Titan, Saturn's largest moon, is undoubtedly one of the most interesting objects in the solar system. Its peculiar surface features lakes of liquid hydrocarbons, as well as landscape aspects that puzzle astronomers. As such, there should be no surprise that NASA and the European Space Agency (ESA) are using their spacecraft Cassini to collect as much information about the space rock as possible. As part of these efforts, the space probe will perform its 66th flyby of the moon today, January 28.
This flight will not be a close one, experts managing the mission announce. Cassini will pass at an altitude of about 7,490 kilometers (4,654 miles) above the moon's surface, as opposed to other flights, which brought it as close as a few hundred miles. Scientists at the NASA
Jet Propulsion Laboratory (JPL), in Pasadena, California, who manage the mission for the American space agency's Science Directorate in Washington DC, say that the relatively large distance between the spacecraft and Titan will grant Cassini's instruments the ability to carry out a new type of data collection.
“During T-66, the Imaging Science Subsystem is set to acquire high-resolution observations during and after closest-approach, covering territory from the trailing hemisphere at high southern latitudes northeast to near-equatorial Adiri. On the inbound leg, the Visual and Infrared Mapping Spectrometer will have the opportunity to do one stellar occultation. Thursday's stellar occultation should allow the Cassini science team to further constrain the composition and the spectral properties of Titan's atmosphere,” the JPL team says in a statement on its website.

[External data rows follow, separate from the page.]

Estimated by a model fitted to DFT

Compound & Symmetry & Case & Method & Remark & Result \\
\hline
m-HfO2 & - & fluorine-on-oxygen substitution paired with a beryllium-on-hafnium substitution & surrogate HSE06 & - & binding energy E_b ((Be_Hf-F_O)⁻¹ from Be_Hf⁻² + F_O⁺¹, positive means attraction) 1.17 eV \\
O4SiZr & I41/amd & iron at an interstitial site paired with a calcium-on-zirconium substitution & ML-HSE06 & - & binding energy E_b ((Ca_Zr-Fe_i)⁻¹ from Ca_Zr⁻² + Fe_i⁺¹, positive means attraction) 1.21 eV \\
diamond-cubic Si & - & vacancy-mediated tantalum diffusion on the silicon sublattice, charge state -1 & ML-estimated HSE06 & - & migration barrier 2.16 eV \\
zircon-type HfO4Si & - & molybdenum diffusing interstitially, charge state +4 & estimated r²SCAN & - & migration barrier 1.17 eV \\
α-quartz O2Si & - & gallium diffusing interstitially, charge state +3 & surrogate r²SCAN & - & migration barrier 0.2 eV \\
4H-CSi & - & titanium-on-silicon substitution paired with a strontium-on-carbon substitution & surrogate HSE06 & shallow levels aren't counted & (+1/0) charge transition level above the VBM 1.16 eV \\
alpha-Al2O3 & R-3c & Sc on Al's site next to a vacancy of Al & ML-predicted HSE06 & shallow levels aren't counted & (-1/-2) charge transition level below the CBM 6.3 eV \\
hexagonal La2O3 & P-3m1 & yttrium-on-lanthanum substitution paired with a calcium-on-lanthanum substitution & ML-estimated HSE06 & - & binding energy E_b (neutral pair from neutral constituents, positive means attraction) 0.17 eV \\
ZB InP & - & tin-on-indium substitution paired with a molybdenum-on-indium substitution & estimated HSE06 & shallow levels aren't counted & (+3/+2) charge transition level above the VBM 0.18 eV \\
bixbyite In2O3 & - & sulfur-on-oxygen substitution paired with a hafnium-on-indium substitution & ML-HSE06 & shallow levels aren't counted & (+5/+3) charge transition level above the VBM 0.54 eV \\
hexagonal GaN & - & nickel at an interstitial site paired with a sulfur-on-nitrogen substitution & ML-estimated HSE06 & shallow levels aren't counted & (+2/+1) charge transition level above the VBM 1.21 eV \\
zincblende SeZn & - & nitrogen-on-selenium substitution paired with an arsenic-on-zinc substitution & ML-HSE06 & - & binding energy E_b ((As_Zn-N_Se)⁻² from As_Zn⁻¹ + N_Se⁻¹, positive means attraction) -0.1 eV \\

Machine-learning estimates, not calculations

| compound | symmetry | system | functional | result |
|---|---|---|---|---|
| zincblende SiC | - | (As_C + V_Si) complex | estimated HSE06 | binding energy (positive if they attract) (As_C(+1) + v_Si(-1) + e⁻ → As_C–v_Si(-1)) 3.48 eV |
| alpha-Al2O3 | No. 167 | (Br_O + Fe_Al) complex | ML-estimated HSE06 | binding energy (positive if they attract) (between neutral defects) 4.66 eV |
| monoclinic HfO2 | P21/c | S on O's site next to Y on Hf's site | estimated HSE06 | binding energy (positive if they attract) (S_O(+6) + Y_Hf(-1) → S_O–Y_Hf(+5)) 1.65 eV |
| wurtzite GaN | - | (Nb_Ga + Y_Ga) complex | ML-estimated HSE06 | binding energy (positive if they attract) (Fermi level at the valence band's top) 0.23 eV |
| c-Si | - | (Co_i + Na_i) complex | ML-predicted HSE06 | binding energy (positive if they attract) (Fermi level at the conduction band's bottom) 0.23 eV |
| monoclinic ZrO2 | No. 14 | (Sc_Zr + Sn_Zr) complex | ML-estimated HSE06 | binding energy (positive if they attract) (Sc_Zr(+1) + Sn_Zr(0) → Sc_Zr–Sn_Zr(+1)) 0.18 eV |
| wurtzite AlN | - | (Ga_N + Te_N) complex | surrogate HSE06 | binding energy (positive if they attract) (Fermi level at the valence band's top) -1.74 eV |
| bixbyite In2O3 | Ia-3 | Na on In's site next to Sb on In's site | surrogate HSE06 | binding energy (positive if they attract) (Na_In(-1) + Sb_In(+2) → Na_In–Sb_In(+1)) 1.16 eV |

Although dubbed T-66, this is actually the space probe's 67th flyby around Titan. Early planning changes, which were made to the mission many years ago, account for the difference. The spacecraft was launched in 1997, but entered Saturn's orbit in 2004. Since then, it has been providing astronomers with groundbreaking science on the gas giant, and also on its many moons, and has helped shape our understanding of the various influences that the entire planetary ensemble exerts within itself. The correlations between the planet, its moons, and the rings, also became clearer. Current funding for Cassini will expire on April 18, 2010.